ETL Testing

loom.etl.testing provides in-memory harnesses for testing ETLStep subclasses without spinning up a real catalog or writing to Delta Lake.

Test a single step with Polars

PolarsStepRunner seeds source tables as plain Python tuples, runs one step, and returns a StepResult for assertions.

from loom.etl.testing import PolarsStepRunner

def test_clean_orders():
    runner = PolarsStepRunner()
    runner.seed("raw.orders", [(1, 10.0), (2, -5.0)], ["id", "amount"])
    result = runner.run(CleanOrdersStep, NoParams())

    result.assert_count(1)
    result.assert_schema({"id": "Int64", "amount": "Float64"})

StepResult methods: assert_schema, assert_count, assert_not_empty, show, to_polars.

Reusable seed datasets with ETLScenario

ETLScenario stores seed data as plain tuples so the same dataset can be used with any backend runner.

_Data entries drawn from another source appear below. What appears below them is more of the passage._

compound, symmetry, system, method, remark, result, experiment
chalcopyrite CuInSe2, I-42d, "(110) surface plane, 8.3 Å thick film", DFT (PBEsol), doubtful: it includes the strain energy of another functional's geometry, surface energy σ 0.40 J/m^2, -
SnGe2S6, C2, -, DFT (PBEsol), -, calculated band gap Eg 1.43 eV, -
ordered PtGe0.5Si0.5, Pmc21, "(010) surface plane, 12.2 Å thick film", DFT (PBE), -, work function φ 4.63 eV, -
Li3Bi, P63/mmc, "(0001) surface plane, 8.5 Å thick film", SCAN, doubtful: it includes the strain energy of another functional's geometry, surface energy σ 0.37 J/m^2, -
Ga3P2As, Imm2, "(010) surface, 5.9 Å film", DFT (PBE), -, average distance from each atom to its closest neighbor 2.388 Å; z_max − z_min of the slab's atomic positions 4.361 Å; smallest interatomic separation 2.357 Å, -
ordered AlP0.5As0.5, Cm, "neutral missing arsenic atom, 36-atom supercell under -3.6% (11-20) biaxial strain ({110} of the parent cubic lattice)", DFT (PBEsol), -, calculated largest energy gap near the Fermi level 0.596 eV; calculated electronic gap between occupied and empty levels 0.000 eV, -
BaHCl, -, "film, in (100) orientation,, slab thickness of about 9 Å", DFT (PBE), -, EA 1.23 eV, -
VCr3B3C, Amm2, "(010) surface plane, 7.3 Å thick film", DFT (LDA), doubtful: it includes the strain energy of another functional's geometry, surface energy σ 4.35 J/m^2, -
TiCoPt2Al2, Amm2, "tantalum incorporated on the titanium sublattice, on 1 of 6 sublattice sites", DFT (PBE), -, "length of lattice vector a 3.974 Å; unit-cell parameter b 3.884 Å; c 11.17 Å; doped-site bond distance d_avg, averaged over the 12 nearest neighbours 2.788 Å; relative change in mean atomic volume 0.541 %", -
B5P3As2, Imm2, "Se substituting for P (site 2 of 2), 1 in 9", GFN1-xTB (tight binding), -, calculated largest energy gap near the Fermi level 1.770 eV; calculated electronic gap between occupied and empty levels 0.000 eV, -
Mg8SiGe3, Pm-3m, -, PET-MAD-S 1.6 (machine-learned potential), -, "modulus of rigidity (Hill average) 46.80 GPa; E_VRH 109.8 GPa; highest Gamma-point phonon wavenumber of the calculated cell 342.6 cm-1; ΔE_mix vs. Fm-3m Mg2Ge and Fm-3m Mg2Si -0.205 meV per atom; Poisson's ratio from the Hill-averaged bulk and shear moduli 0.173; speed of sound (longitudinal, polycrystalline) 6.447 km/s", -
VW2N3, P-6m2, "neutral missing nitrogen atom (next to 6 W), supercell size: 24 atoms, reference: pure elements", PET-OMAD-S (machine-learned potential), -, formation energy 0.92 eV, -
rutile SnO2, -, -, DFT (PBEsol), -, length of lattice vector a 4.775 Å; c 3.221 Å; density 6.815 g/cc; average distance from each atom to its closest neighbor 2.069 Å; smallest interatomic separation 2.069 Å, "a = 4.74, c = 3.19 Å (rutile), density 6.95 g/cm³ (cassiterite, single crystal)"
PtAgCuZn, Pmm2, "(110) surface plane, 6.7 Å thick film", DFT (PBEsol), -, surface energy σ 1.29 J/m^2, -
Sc2Al3InN6, C2/m, -, DFT (LDA), doubtful, hole eff. mass (directional harmonic avg.) 0.606 mₑ, -
MgO, Fm-3m, "(110) surface, 9.0 Å film", MS2, doubtful: it includes the strain energy of another functional's geometry, surface energy σ 2.39 J/m^2, "MgO (Fm-3m): surface energy 1.2 J/m² (single crystal, solid-vapour)"
Sc4AlInN6, Cmmm, -, DFT (r2SCAN), -, calculated band gap Eg 0.81 eV, -
WMoS4, Cm, "sheet, 2 layers", DFT (LDA), -, calculated band gap Eg 1.16 eV, "WMoS4 (alloy, P63/mmc): optical gap 1.87 eV (1 layer, reflectance contrast at room temperature)"
TiNbCN, R3m, "(11-20) surface, 6.2 Å film", vdW-DF-C09, -, work function φ 3.72 eV, -
LiAg, P63/mmc, "(10-10) surface plane, 5.1 Å thick film", PW91, -, surface energy σ 0.76 J/m^2, -
ordered InP0.5Sb0.5, R3m, "(11-20) surface plane, 6.6 Å thick film", PW91, -, E_vac − E_VBM 4.76 eV, -
Bi3SbS2Te4, Cm, "(010) surface plane, 4.2 Å thick film", BLYP, doubtful: it includes the strain energy of another functional's geometry, surface energy σ 0.06 J/m^2, -
Al3P2As, P3m1, "germanium incorporated on the arsenic sublattice, on 1 of 4 sublattice sites", r2SCAN+D3(BJ)-ATM, doubtful: it includes the strain energy of another functional's geometry, substitutional energy 2.13 eV, -
zircon-type BNbO4, -, "(110) surface plane, 8.9 Å thick film", PW91, -, EA 5.32 eV, -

from loom.etl.testing import ETLScenario

ORDERS = (
    ETLScenario()
    .with_table("raw.orders", [(1, 10.0), (2, 20.0)], ["id", "amount"])
)

def test_double_amount(loom_polars_runner):
    ORDERS.apply(loom_polars_runner)
    result = loom_polars_runner.run(DoubleAmountStep, NoParams())
    result.assert_count(2)

Pytest fixtures auto-registered: loom_polars_runner, loom_spark_runner.

Spark integration tests

Use SparkTestSession for a real PySpark + Delta session:

from loom.etl.testing.spark import SparkTestSession

with SparkTestSession.start() as spark:
    runner = SparkStepRunner(spark)
    runner.seed("raw.orders", [(1, 10.0)], ["id", "amount"])
    result = runner.run(CleanOrdersStep, NoParams())
    result.assert_count(1)

Compile-time stubs

  • StubCatalog — in-memory catalog.

  • StubSourceReader / StubTargetWriter — in-memory I/O.

  • StubRunObserver — records pipeline lifecycle events.